**Your instructions:** Copy out the entries below exactly as they stand, but only from the line containing "the lattice parameters" through the line containing "functional: DFT (LDA)".

==========

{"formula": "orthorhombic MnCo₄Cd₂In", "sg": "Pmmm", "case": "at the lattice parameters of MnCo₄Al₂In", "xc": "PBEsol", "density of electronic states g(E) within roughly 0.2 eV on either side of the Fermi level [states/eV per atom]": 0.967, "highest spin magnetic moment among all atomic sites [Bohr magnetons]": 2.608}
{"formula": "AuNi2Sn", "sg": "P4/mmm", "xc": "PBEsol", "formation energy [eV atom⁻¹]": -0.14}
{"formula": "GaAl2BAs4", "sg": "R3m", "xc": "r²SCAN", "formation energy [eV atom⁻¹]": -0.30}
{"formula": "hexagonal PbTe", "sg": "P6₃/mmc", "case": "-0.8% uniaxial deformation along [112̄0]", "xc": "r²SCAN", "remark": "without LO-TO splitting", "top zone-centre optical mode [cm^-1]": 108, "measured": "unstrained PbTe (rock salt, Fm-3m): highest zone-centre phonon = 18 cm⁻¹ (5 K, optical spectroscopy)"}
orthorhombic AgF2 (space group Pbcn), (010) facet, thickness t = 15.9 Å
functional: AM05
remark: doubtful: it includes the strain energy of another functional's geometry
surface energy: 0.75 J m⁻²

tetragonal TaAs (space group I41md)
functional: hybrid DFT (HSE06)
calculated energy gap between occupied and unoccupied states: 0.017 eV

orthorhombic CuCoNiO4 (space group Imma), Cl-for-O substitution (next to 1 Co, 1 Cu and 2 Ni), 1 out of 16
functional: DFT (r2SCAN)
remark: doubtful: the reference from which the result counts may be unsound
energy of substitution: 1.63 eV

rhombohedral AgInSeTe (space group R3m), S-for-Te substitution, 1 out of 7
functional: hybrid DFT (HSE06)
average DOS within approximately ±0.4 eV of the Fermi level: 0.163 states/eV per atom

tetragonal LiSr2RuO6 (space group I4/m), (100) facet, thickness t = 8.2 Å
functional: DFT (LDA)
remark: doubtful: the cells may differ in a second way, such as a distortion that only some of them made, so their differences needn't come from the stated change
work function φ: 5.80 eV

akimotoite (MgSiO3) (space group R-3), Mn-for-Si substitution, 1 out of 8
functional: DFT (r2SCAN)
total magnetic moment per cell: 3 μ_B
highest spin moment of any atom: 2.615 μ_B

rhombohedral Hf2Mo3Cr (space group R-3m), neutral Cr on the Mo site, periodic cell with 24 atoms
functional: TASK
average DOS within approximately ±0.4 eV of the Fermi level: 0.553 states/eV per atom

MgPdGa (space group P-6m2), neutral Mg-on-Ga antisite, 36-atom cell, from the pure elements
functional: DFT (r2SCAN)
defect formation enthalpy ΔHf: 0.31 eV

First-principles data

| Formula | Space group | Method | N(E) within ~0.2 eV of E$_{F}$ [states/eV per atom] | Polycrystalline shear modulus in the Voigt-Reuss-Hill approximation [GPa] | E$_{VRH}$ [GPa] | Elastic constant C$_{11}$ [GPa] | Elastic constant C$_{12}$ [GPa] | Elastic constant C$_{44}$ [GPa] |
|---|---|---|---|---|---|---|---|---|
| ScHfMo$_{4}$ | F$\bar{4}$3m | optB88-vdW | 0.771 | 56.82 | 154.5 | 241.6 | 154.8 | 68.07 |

==========

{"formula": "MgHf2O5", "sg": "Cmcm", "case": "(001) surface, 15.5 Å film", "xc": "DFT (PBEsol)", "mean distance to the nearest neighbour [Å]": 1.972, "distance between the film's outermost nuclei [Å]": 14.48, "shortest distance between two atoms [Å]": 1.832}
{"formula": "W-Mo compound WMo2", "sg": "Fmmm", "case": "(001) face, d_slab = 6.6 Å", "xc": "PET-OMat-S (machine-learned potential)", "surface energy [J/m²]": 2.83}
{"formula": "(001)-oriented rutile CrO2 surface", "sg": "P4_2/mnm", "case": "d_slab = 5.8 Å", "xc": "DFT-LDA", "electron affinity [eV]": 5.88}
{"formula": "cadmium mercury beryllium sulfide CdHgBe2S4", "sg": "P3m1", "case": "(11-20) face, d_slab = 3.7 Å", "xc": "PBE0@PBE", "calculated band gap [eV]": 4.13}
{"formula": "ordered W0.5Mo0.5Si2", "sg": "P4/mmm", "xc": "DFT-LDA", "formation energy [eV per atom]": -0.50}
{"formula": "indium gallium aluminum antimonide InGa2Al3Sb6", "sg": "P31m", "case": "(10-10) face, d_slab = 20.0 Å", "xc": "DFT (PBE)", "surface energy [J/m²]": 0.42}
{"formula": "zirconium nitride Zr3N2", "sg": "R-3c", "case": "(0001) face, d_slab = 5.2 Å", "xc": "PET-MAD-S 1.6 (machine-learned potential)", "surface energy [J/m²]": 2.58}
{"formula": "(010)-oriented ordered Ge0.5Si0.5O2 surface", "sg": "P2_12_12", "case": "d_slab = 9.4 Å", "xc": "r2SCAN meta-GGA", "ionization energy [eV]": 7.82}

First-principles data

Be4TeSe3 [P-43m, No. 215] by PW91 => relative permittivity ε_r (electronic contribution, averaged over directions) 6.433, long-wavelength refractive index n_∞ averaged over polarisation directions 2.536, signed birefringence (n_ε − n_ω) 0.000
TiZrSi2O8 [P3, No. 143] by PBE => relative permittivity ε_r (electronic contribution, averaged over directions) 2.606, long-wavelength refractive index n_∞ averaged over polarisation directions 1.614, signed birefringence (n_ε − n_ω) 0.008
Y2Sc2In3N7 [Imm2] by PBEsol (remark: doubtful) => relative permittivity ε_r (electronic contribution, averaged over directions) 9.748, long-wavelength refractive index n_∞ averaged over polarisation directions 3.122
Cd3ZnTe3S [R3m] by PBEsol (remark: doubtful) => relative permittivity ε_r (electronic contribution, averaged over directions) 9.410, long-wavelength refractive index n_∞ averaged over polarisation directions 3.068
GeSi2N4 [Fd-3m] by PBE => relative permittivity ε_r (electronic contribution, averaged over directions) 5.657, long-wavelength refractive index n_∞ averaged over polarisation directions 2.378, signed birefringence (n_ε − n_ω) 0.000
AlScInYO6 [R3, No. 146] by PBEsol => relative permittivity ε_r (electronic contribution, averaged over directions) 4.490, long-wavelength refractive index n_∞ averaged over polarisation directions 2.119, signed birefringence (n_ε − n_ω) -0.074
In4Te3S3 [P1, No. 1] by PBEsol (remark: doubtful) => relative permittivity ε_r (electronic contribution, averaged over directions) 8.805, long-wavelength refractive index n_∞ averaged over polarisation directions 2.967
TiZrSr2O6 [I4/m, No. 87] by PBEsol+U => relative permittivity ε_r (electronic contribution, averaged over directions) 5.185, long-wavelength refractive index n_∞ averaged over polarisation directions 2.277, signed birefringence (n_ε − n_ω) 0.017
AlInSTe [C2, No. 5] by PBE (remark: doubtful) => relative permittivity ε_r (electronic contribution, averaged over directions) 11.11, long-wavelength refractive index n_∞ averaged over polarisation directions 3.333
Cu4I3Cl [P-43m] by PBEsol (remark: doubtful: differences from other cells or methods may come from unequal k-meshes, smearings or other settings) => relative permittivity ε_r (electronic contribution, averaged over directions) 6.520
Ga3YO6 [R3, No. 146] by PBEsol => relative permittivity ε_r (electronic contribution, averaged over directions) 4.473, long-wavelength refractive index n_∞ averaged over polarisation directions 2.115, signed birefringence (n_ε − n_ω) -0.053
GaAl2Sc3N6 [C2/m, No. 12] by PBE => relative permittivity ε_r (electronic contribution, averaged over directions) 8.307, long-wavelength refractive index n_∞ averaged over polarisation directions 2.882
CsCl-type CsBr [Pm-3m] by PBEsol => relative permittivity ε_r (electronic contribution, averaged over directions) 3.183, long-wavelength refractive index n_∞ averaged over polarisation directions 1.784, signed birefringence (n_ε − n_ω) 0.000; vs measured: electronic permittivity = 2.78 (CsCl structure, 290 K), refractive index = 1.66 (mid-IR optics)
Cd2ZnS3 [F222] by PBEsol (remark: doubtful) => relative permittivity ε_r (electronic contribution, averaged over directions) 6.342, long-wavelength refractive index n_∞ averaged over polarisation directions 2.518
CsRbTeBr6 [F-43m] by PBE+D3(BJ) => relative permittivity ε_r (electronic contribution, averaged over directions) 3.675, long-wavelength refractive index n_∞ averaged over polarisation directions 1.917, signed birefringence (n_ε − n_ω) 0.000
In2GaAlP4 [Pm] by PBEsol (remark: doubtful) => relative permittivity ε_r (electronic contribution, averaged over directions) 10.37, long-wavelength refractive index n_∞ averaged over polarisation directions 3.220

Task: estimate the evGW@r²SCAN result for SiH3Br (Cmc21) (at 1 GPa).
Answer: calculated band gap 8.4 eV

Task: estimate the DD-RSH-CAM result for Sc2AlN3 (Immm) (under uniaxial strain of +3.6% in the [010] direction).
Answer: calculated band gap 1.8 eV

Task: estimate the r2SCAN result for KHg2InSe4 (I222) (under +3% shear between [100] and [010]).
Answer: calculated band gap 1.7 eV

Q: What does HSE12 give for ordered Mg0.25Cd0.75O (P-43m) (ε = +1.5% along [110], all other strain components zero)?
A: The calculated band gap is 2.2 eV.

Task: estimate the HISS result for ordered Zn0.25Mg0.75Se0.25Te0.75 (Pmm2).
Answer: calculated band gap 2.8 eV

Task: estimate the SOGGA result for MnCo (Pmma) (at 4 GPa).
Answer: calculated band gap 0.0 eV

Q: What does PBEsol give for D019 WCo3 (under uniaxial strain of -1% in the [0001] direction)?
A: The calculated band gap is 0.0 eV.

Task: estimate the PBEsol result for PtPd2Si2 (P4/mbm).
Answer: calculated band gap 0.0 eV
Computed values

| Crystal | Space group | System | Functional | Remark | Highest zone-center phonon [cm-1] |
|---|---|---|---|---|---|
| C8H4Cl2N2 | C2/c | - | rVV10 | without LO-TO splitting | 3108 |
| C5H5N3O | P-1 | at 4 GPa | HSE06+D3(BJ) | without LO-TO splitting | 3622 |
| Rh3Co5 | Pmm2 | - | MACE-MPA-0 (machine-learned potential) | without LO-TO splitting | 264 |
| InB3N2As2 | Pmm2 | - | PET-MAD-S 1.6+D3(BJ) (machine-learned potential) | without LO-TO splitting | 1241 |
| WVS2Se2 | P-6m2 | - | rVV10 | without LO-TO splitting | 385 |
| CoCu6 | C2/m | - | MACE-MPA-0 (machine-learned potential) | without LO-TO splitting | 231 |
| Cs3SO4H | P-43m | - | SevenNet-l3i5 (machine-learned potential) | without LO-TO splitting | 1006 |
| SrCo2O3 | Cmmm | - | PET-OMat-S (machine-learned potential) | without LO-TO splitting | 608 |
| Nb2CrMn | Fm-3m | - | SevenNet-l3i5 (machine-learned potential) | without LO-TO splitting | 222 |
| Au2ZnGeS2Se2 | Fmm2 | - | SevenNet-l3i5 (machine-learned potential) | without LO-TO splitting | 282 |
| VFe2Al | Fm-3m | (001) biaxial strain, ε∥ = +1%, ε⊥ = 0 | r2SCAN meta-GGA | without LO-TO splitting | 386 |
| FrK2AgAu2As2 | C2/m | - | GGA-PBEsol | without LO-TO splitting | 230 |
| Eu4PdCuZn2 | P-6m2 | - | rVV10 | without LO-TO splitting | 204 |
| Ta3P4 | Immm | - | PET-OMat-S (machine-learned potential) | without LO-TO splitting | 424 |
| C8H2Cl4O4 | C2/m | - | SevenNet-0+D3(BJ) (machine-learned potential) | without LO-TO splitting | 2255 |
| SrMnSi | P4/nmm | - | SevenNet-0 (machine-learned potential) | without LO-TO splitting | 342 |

==========

**Solved exercise:**
{"formula": "orthorhombic MnCo₄Cd₂In", "sg": "Pmmm", "case": "at the lattice parameters of MnCo₄Al₂In", "xc": "PBEsol", "density of electronic states g(E) within roughly 0.2 eV on either side of the Fermi level [states/eV per atom]": 0.967, "highest spin magnetic moment among all atomic sites [Bohr magnetons]": 2.608}
{"formula": "AuNi2Sn", "sg": "P4/mmm", "xc": "PBEsol", "formation energy [eV atom⁻¹]": -0.14}
{"formula": "GaAl2BAs4", "sg": "R3m", "xc": "r²SCAN", "formation energy [eV atom⁻¹]": -0.30}
{"formula": "hexagonal PbTe", "sg": "P6₃/mmc", "case": "-0.8% uniaxial deformation along [112̄0]", "xc": "r²SCAN", "remark": "without LO-TO splitting", "top zone-centre optical mode [cm^-1]": 108, "measured": "unstrained PbTe (rock salt, Fm-3m): highest zone-centre phonon = 18 cm⁻¹ (5 K, optical spectroscopy)"}
orthorhombic AgF2 (space group Pbcn), (010) facet, thickness t = 15.9 Å
functional: AM05
remark: doubtful: it includes the strain energy of another functional's geometry
surface energy: 0.75 J m⁻²

tetragonal TaAs (space group I41md)
functional: hybrid DFT (HSE06)
calculated energy gap between occupied and unoccupied states: 0.017 eV

orthorhombic CuCoNiO4 (space group Imma), Cl-for-O substitution (next to 1 Co, 1 Cu and 2 Ni), 1 out of 16
functional: DFT (r2SCAN)
remark: doubtful: the reference from which the result counts may be unsound
energy of substitution: 1.63 eV

rhombohedral AgInSeTe (space group R3m), S-for-Te substitution, 1 out of 7
functional: hybrid DFT (HSE06)
average DOS within approximately ±0.4 eV of the Fermi level: 0.163 states/eV per atom

tetragonal LiSr2RuO6 (space group I4/m), (100) facet, thickness t = 8.2 Å
functional: DFT (LDA)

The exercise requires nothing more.